[Online reading] is one of those areas where the kids are doing it already and the educators in the room don’t have much to go on in terms of what the differences are or any substantial practical experience. Federman makes the point that when new technologies enter the classroom, teachers see change. Students, on the other hand, see the status quo.In his post, Richardson discusses the article "Online Literacy is a Lesser Kind: Slow reading counterbalances Web skimming" by Mark Federman. Richardson also admits that without an intentional, personal effort to read longer texts more often, increased effort was necessary "to do sustained reading and thinking [and] to stick with complex narratives."
Online literacy is necessary in our current world and in the future. Obviously, continuing to require long texts as part of academic work continues to provide students the opportunity to learn and practice the related traditional but important literacy skills.
So a question hanging out there seems to be what can teachers and parents do in order to help children transfer some of those skills to online reading and, therefore, further practice those skills?

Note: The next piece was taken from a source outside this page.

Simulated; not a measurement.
{"material": "amorphous SiO₂/largely crystalline HfO₂ with an oxide layer of 50% Ce and 50% Gd, at 10.9×10¹⁴ cations/cm²", "family": "thinner and thicker dipole layers between amorphous silica and largely crystalline hafnia", "design": {"dopant": "Ce", "codopant": "Gd", "share": 50, "cations": 12}, "added_cations_1e14_per_cm2": {"Ce": 5.44, "Gd": 5.44}, "method": "Learned potentials made this structure. NEP89 quenched the two films, and PET-MAD relaxed them, and then, with every mass set to 25 u, melted the middle of the stack at 5000 K, held it at 3200 K for 4.5 ps, cooled it to 1400 K in 9 ps and then to 100 K, and relaxed it. r²SCAN in VASP at 420 eV (PAW, Γ point, dipole correction) then relaxed it for up to 12 steps, towards 0.12 eV/Å. Atoms tagged 0 stayed where the potentials put them, and those tagged 2 moved as one body. A threshold shift is the vacuum step of a blank, which is the same stack with a layer of HfO₂, less this stack's. The learned potential is poor for open 4f shells, so it melted Y in place of Gd, and only the DFT relaxation tells the two apart. There Gd is trivalent, with its 4f electrons held in the core, so their levels are left out of the gap. Our DFT code has no PAW file of Eu, Gd or Yb with 4f in the core, so VASP calculated these cells. The undoped ones are our DFT code's. The blank's layer has as many cations as this one. What HSE06 adds to the blank is taken from a blank with eight. No cell was tested for whether bonds still join the silica to the hafnia.", "check_against_measurements": "At this dose the method failed its check. With La, Al and Y, mean shifts from the blank were 0.37 V off, where predicting no shift gives 0.29, though the three came out in the measured order. From the stack with no layer, which wasn't the check's zero, they were 0.20 V off. The measured values were interpolated or scaled from other doses, and the other elements and quantities are unchecked at this one. No measured shift was compared for Ce. Measured with Gd alone, in other stacks: about −0.35 V from a cap of unknown dose, though +0.11 V without the gate's silicon overlayer (Caraveo-Frescas et al., Applied Physics Letters, 2012).", "limits": "There is no silicon channel, gate metal or fixed charge, and the layer was put at the interface by hand. The potentials have no explicit long-range electrostatics. PET-MAD's energies favour large dipoles more than r²SCAN's do, so it probably exaggerates differences between layers. The slab's free faces can set its gap. The melt's height is fixed by an assumed volume for each oxide, which the added thickness mostly repeats.", "note": "This is one small glass. Its step scatters from glass to glass by 0.6 to 1.2 V, depending on the layer, so only the mean of many is a prediction. A state's shares are of its weight inside VASP's PAW spheres, and another division would give other shares.", "zero_of_the_shifts": "The blank only adds HfO₂ to HfO₂, which should shift nothing, yet its vacuum step lies 0.41 ± 0.05 V from that of the stack with no layer, for an unknown cause. So the zero of these shifts is unsure by about that much, and those from the blank were mostly more negative than the measured ones.", "threshold_shift_of_all_cells_V": {"mean": -0.702, "standard_error": 0.07, "cells": 125, "mean_from_the_stack_with_no_layer": -0.285}, "r2SCAN": {"vacuum_step_hafnia_less_silica_eV": -0.516, "slab_gap_eV": 1.244, "highest_filled_state_shares": {"O": 0.95, "Si": 0.0, "Hf": 0.05, "Gd": 0.0, "Ce": 0.0}, "lowest_empty_state_shares": {"O": 0.02, "Si": 0.0, "Hf": 0.0, "Gd": 0.0, "Ce": 0.98}, "threshold_shift_V": -1.762, "largest_force_left_eV_per_angstrom": 0.121, "dopants": {"Ce": {"effective_coordination_number": 4.61, "oxygen_bond_angstrom": 2.211, "share_of_its_oxygens_on_Si": 0.41, "share_of_its_oxygens_on_Hf": 0.48}, "Gd": {"effective_coordination_number": 5.66, "oxygen_bond_angstrom": 2.307, "share_of_its_oxygens_on_Si": 0.26, "share_of_its_oxygens_on_Hf": 0.59}}, "Si_O_Si_bridges": 41, "oxygens_on_one_Si": 14, "O_O_bonds": 0}, "structure_from_the_learned_potentials": {"cell_angstrom": [10.5, 10.5, 31.0], "elements": "O O O Si O O Si O O Si Si Si O O Si Si O Si O Si O Si Si Si O O Si O Si O O O Si Si O O Si O O Si O O Si O O O O O O O O O O Si O Si Si O O Si O O O O O O O O Si O O O O Hf Hf O O O O O O O O Hf Hf O O Hf O O O Hf O O O O Hf Hf O O O O Hf O Hf O O O Hf O Hf Hf O O O O O Hf Hf Hf O O O Hf Hf O O Hf O Hf O O O Hf O Hf O O O O Hf O Hf O Gd Ce O O Gd O Gd O Gd O O O O O Gd O O Ce O O Ce O O O O O Gd O Ce O Ce Ce O", "tags": "011011110011110001000010000011011101011110111101000011001110011110001010212112212221211212111111112222111222212212111221122122111222221121122211111111111111111111111111111111111", "positions_angstrom": [[9.99, 1.163, 5.442], [6.924, 1.156, 11.024], [1.312, 1.395, 14.942], [6.334, 0.602, 7.231], [10.265, 8.339, 9.396], [4.798, 9.08, 14.298], [8.388, 4.342, 13.052], [0.111, 8.735, 11.965], [8.33, 4.993, 7.934], [7.31, 4.896, 9.198], [0.051, 1.708, 9.331], [4.387, 8.838, 9.902], [8.216, 9.392, 10.671], [0.236, 2.886, 10.42], [10.016, 8.405, 7.822], [2.273, 7.023, 7.052], [2.165, 5.665, 6.153], [7.328, 6.611, 11.532], [5.89, 4.426, 8.518], [10.462, 2.546, 6.231], [2.137, 4.033, 8.223], [7.879, 7.685, 6.008], [3.722, 3.392, 11.395], [8.198, 4.75, 6.317], [9.816, 9.944, 7.321], [5.176, 10.099, 6.679], [4.969, 8.501, 6.901], [7.59, 0.715, 6.213], [6.385, 2.276, 12.095], [6.766, 6.172, 10.064], [8.616, 7.689, 7.446], [7.715, 2.874, 12.867], [10.02, 4.301, 10.689], [9.556, 8.388, 10.833], [2.608, 6.528, 8.576], [8.435, 4.182, 10.197], [9.007, 10.452, 5.996], [3.271, 3.566, 12.912], [3.182, 4.677, 10.523], [7.797, 0.3, 9.952], [2.422, 10.328, 11.988], [3.49, 7.952, 6.457], [8.513, 10.42, 15.937], [8.883, 6.974, 11.232], [9.102, 1.108, 9.619], [5.714, 1.391, 13.275], [8.546, 9.016, 5.244], [6.6, 7.685, 12.462], [6.987, 0.029, 8.596], [0.841, 7.789, 7.101], [8.214, 6.169, 5.474], [1.482, 3.083, 5.87], [8.606, 4.653, 14.652], [7.179, 4.955, 15.625], [6.249, 7.796, 6.163], [5.566, 3.624, 7.119], [2.137, 5.177, 9.388], [4.84, 9.306, 17.093], [3.226, 2.017, 10.687], [2.477, 4.132, 6.638], [10.492, 2.224, 7.813], [6.12, 3.28, 19.237], [5.265, 9.438, 11.154], [3.46, 10.117, 9.482], [9.86, 9.683, 15.458], [5.664, 2.043, 7.431], [4.088, 3.887, 6.49], [4.992, 8.235, 8.49], [2.598, 0.529, 10.522], [6.736, 4.058, 6.07], [0.607, 5.345, 10.035], [9.41, 3.754, 5.887], [3.572, 0.437, 23.742], [0.937, 0.355, 21.437], [2.16, 5.693, 24.227], [3.667, 6.934, 17.217], [1.368, 8.101, 19.467], [8.78, 2.195, 25.706], [8.782, 9.191, 25.707], [3.375, 7.26, 20.408], [1.044, 0.444, 23.941], [6.296, 3.945, 23.942], [0.722, 9.194, 25.753], [5.059, 7.656, 15.799], [10.076, 0.443, 25.334], [8.831, 0.114, 13.002], [2.21, 5.717, 22.183], [2.16, 9.193, 24.227], [3.216, 3.245, 19.206], [8.781, 5.695, 25.709], [2.53, 0.466, 20.201], [9.926, 3.93, 21.613], [7.392, 2.147, 22.156], [10.498, 2.924, 17.762], [10.274, 6.214, 21.454], [4.888, 2.493, 21.558], [8.719, 7.516, 21.495], [8.408, 0.453, 21.596], [8.824, 7.438, 23.749], [3.53, 9.191, 25.7], [8.824, 0.439, 23.75], [0.722, 2.194, 25.754], [1.39, 2.183, 18.972], [7.712, 0.576, 19.752], [3.46, 8.332, 18.624], [6.296, 0.446, 23.941], [3.571, 3.941, 23.743], [1.043, 3.943, 23.939], [4.824, 7.443, 25.328], [0.952, 3.619, 20.459], [7.412, 9.195, 24.234], [2.158, 2.195, 24.226], [7.474, 9.125, 22.109], [5.97, 2.194, 25.755], [7.46, 5.924, 22.009], [9.972, 9.389, 21.541], [4.826, 9.387, 21.86], [4.823, 0.443, 25.327], [10.076, 3.943, 25.333], [6.417, 9.983, 18.592], [2.302, 1.924, 22.169], [1.045, 7.443, 23.94], [6.297, 7.445, 23.943], [6.458, 3.77, 21.138], [4.824, 3.943, 25.328], [5.97, 5.693, 25.756], [4.389, 2.38, 16.123], [4.638, 2.194, 18.26], [2.103, 9.102, 17.144], [7.41, 2.195, 24.233], [3.529, 2.192, 25.697], [3.531, 5.695, 25.698], [0.724, 5.692, 25.753], [10.076, 7.443, 25.332], [8.601, 7.947, 19.583], [1.541, 7.402, 21.358], [3.573, 7.439, 23.742], [10.006, 1.827, 21.856], [2.037, 9.209, 22.156], [8.821, 3.942, 23.75], [7.411, 5.694, 24.235], [5.97, 9.196, 25.754], [4.032, 0.694, 21.52], [10.442, 7.191, 17.08], [0.094, 3.176, 15.679], [2.904, 0.183, 15.901], [7.142, 10.268, 15.056], [3.776, 6.61, 14.598], [1.733, 7.014, 15.91], [7.572, 3.988, 16.848], [8.178, 2.531, 18.389], [5.972, 4.204, 14.832], [3.163, 3.958, 21.34], [5.394, 3.32, 11.372], [5.042, 5.204, 21.262], [1.181, 0.646, 9.716], [2.668, 1.271, 17.651], [6.707, 6.495, 15.858], [6.48, 2.033, 15.369], [7.289, 5.332, 12.496], [8.137, 9.724, 17.38], [10.153, 8.751, 18.268], [0.133, 0.684, 19.524], [9.842, 4.432, 12.325], [5.232, 7.438, 21.544], [6.412, 1.292, 17.47], [5.463, 8.346, 19.372], [1.91, 8.827, 14.364], [1.621, 4.754, 15.546], [3.502, 7.741, 10.753], [3.673, 4.239, 14.833], [8.489, 3.797, 20.33], [3.403, 8.328, 12.767], [4.921, 0.59, 19.48], [0.28, 10.284, 13.483], [6.741, 9.788, 12.878], [8.733, 1.564, 16.026]]}, "structure_after_r2SCAN": {"cell_angstrom": [10.5, 10.5, 31.0], "elements": "O O O Si O O Si O O Si Si Si O O Si Si O Si O Si O Si Si Si O O Si O Si O O O Si Si O O Si O O Si O O Si O O O O O O O O O O Si O Si Si O O Si O O O O O O O O Si O O O O Hf Hf O O O O O O O O Hf Hf O O Hf O O O Hf O O O O Hf Hf O O O O Hf O Hf O O O Hf O Hf Hf O O O O O Hf Hf Hf O O O Hf Hf O O Hf O Hf O O O Hf O Hf O O O O Hf O Hf O Gd Ce O O Gd O Gd O Gd O O O O O Gd O O Ce O O Ce O O O O O Gd O Ce O Ce Ce O", "tags": "011011110011110001000010000011011101011110111101000011001110011110001010212112212221211212111111112222111222212212111221122122111222221121122211111111111111111111111111111111111", "positions_angstrom": [[9.99, 1.163, 5.442], [6.904, 1.16, 10.997], [1.236, 1.354, 14.875], [6.334, 0.602, 7.231], [10.255, 8.325, 9.394], [4.744, 9.013, 14.234], [8.343, 4.343, 13.015], [0.12, 8.738, 11.942], [8.33, 4.993, 7.934], [7.31, 4.896, 9.198], [0.043, 1.71, 9.331], [4.374, 8.823, 9.884], [8.212, 9.389, 10.658], [0.239, 2.898, 10.408], [10.016, 8.405, 7.822], [2.273, 7.023, 7.052], [2.165, 5.665, 6.153], [7.304, 6.618, 11.501], [5.89, 4.426, 8.518], [10.462, 2.546, 6.231], [2.137, 4.033, 8.223], [7.879, 7.685, 6.008], [3.699, 3.362, 11.352], [8.198, 4.75, 6.317], [9.816, 9.944, 7.321], [5.176, 10.099, 6.679], [4.969, 8.501, 6.901], [7.59, 0.715, 6.213], [6.359, 2.264, 12.07], [6.782, 6.204, 10.015], [8.616, 7.689, 7.446], [7.687, 2.865, 12.846], [10.018, 4.308, 10.686], [9.545, 8.388, 10.83], [2.608, 6.528, 8.576], [8.435, 4.184, 10.19], [9.007, 10.452, 5.996], [3.187, 3.512, 12.851], [3.189, 4.663, 10.496], [7.794, 0.301, 9.95], [2.434, 10.314, 11.966], [3.49, 7.952, 6.457], [8.456, 10.279, 15.881], [8.87, 6.981, 11.253], [9.092, 1.123, 9.625], [5.67, 1.371, 13.231], [8.546, 9.016, 5.244], [6.555, 7.674, 12.422], [6.987, 0.029, 8.596], [0.841, 7.789, 7.101], [8.214, 6.169, 5.474], [1.482, 3.083, 5.87], [8.549, 4.683, 14.605], [7.123, 4.906, 15.585], [6.249, 7.796, 6.163], [5.566, 3.624, 7.119], [2.135, 5.178, 9.384], [4.738, 9.217, 16.979], [3.235, 1.989, 10.621], [2.477, 4.132, 6.638], [10.492, 2.224, 7.813], [6.102, 3.141, 19.146], [5.264, 9.454, 11.096], [3.415, 10.072, 9.451], [9.793, 9.549, 15.361], [5.664, 2.043, 7.431], [4.088, 3.887, 6.49], [4.992, 8.235, 8.49], [2.586, 0.508, 10.496], [6.736, 4.058, 6.07], [0.61, 5.356, 10.044], [9.41, 3.754, 5.887], [3.527, 0.24, 23.602], [0.883, 0.177, 21.296], [2.114, 5.496, 24.087], [3.596, 6.842, 17.118], [1.307, 7.96, 19.352], [8.735, 1.998, 25.566], [8.737, 8.994, 25.568], [3.304, 7.08, 20.273], [0.999, 0.247, 23.802], [6.25, 3.748, 23.802], [0.678, 8.997, 25.614], [4.974, 7.57, 15.729], [10.031, 0.246, 25.194], [8.764, 0.137, 12.971], [2.162, 5.563, 22.066], [2.116, 8.996, 24.087], [3.152, 3.126, 19.074], [8.736, 5.498, 25.569], [2.459, 0.264, 20.06], [9.88, 3.695, 21.556], [7.354, 1.945, 22.025], [10.475, 2.867, 17.676], [10.233, 6.05, 21.323], [4.859, 2.31, 21.423], [8.66, 7.284, 21.408], [8.349, 0.249, 21.491], [8.779, 7.241, 23.609], [3.485, 8.994, 25.56], [8.779, 0.242, 23.611], [0.677, 1.997, 25.615], [1.331, 2.078, 18.866], [7.645, 0.357, 19.655], [3.364, 8.216, 18.552], [6.251, 0.249, 23.801], [3.526, 3.744, 23.604], [0.998, 3.746, 23.799], [4.779, 7.246, 25.189], [0.896, 3.426, 20.383], [7.367, 8.997, 24.094], [2.114, 1.997, 24.086], [7.444, 8.927, 21.988], [5.925, 1.997, 25.615], [7.423, 5.708, 21.905], [9.917, 9.198, 21.296], [4.783, 9.245, 21.723], [4.778, 0.245, 25.187], [10.031, 3.746, 25.193], [6.315, 9.861, 18.487], [2.259, 1.714, 22.026], [1.0, 7.246, 23.801], [6.252, 7.248, 23.804], [6.426, 3.602, 21.056], [4.779, 3.746, 25.188], [5.926, 5.496, 25.616], [4.363, 2.37, 16.102], [4.617, 2.108, 18.194], [2.041, 9.006, 17.061], [7.366, 1.998, 24.094], [3.484, 1.994, 25.557], [3.486, 5.498, 25.558], [0.679, 5.495, 25.613], [10.031, 7.246, 25.193], [8.43, 7.684, 19.5], [1.479, 7.227, 21.241], [3.528, 7.242, 23.602], [9.959, 1.629, 21.769], [1.968, 9.029, 22.022], [8.776, 3.745, 23.611], [7.366, 5.497, 24.096], [5.925, 8.999, 25.615], [3.972, 0.531, 21.386], [10.311, 7.079, 17.029], [-0.0, 3.15, 15.594], [2.856, 0.08, 15.846], [7.082, 10.163, 14.997], [3.714, 6.582, 14.487], [1.592, 6.972, 15.855], [7.531, 3.845, 16.731], [8.183, 2.351, 18.338], [5.929, 4.191, 14.742], [3.113, 3.801, 21.223], [5.368, 3.312, 11.356], [5.023, 5.038, 21.144], [1.154, 0.634, 9.722], [2.628, 1.155, 17.557], [6.63, 6.435, 15.862], [6.469, 1.994, 15.326], [7.246, 5.308, 12.418], [8.045, 9.559, 17.3], [9.975, 8.588, 18.307], [0.036, 0.624, 19.406], [9.817, 4.43, 12.32], [5.166, 7.267, 21.416], [6.339, 1.145, 17.39], [5.353, 8.226, 19.243], [1.869, 8.844, 14.329], [1.55, 4.708, 15.489], [3.528, 7.702, 10.738], [3.613, 4.179, 14.8], [8.452, 3.611, 20.273], [3.326, 8.292, 12.742], [4.848, 0.467, 19.372], [0.223, 10.294, 13.457], [6.685, 9.78, 12.841], [8.7, 1.41, 16.017]]}, "run_times": ["melt and quench of 2 cells with the learned potential PET-MAD, 64 runs (177 atoms): 2,506 to 5,642 s each on 4 vCPUs (AMD EPYC, Intel Xeon).", "r²SCAN relaxation in VASP, 128 runs (177 atoms): 2,319 to 20,330 s each on 16 vCPUs (AMD EPYC, Intel Xeon).", "HSE06 single point in VASP, 4 runs (177 atoms): 1,984 to 5,320 s each on 16 vCPUs (AMD EPYC)."]}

P.S. I have no answer. However, I wonder if something like the recently released 39 Clues book series from Scholastic would help (at least for younger students) or is it just creative marketing. I haven't seen a novel from the series (but probably will since my son would like it), but it appears to promote some sort of bridge between offline and online reading, (Also, seems to bridge the trading card frenzy familiar to anyone with elementary aged boys.)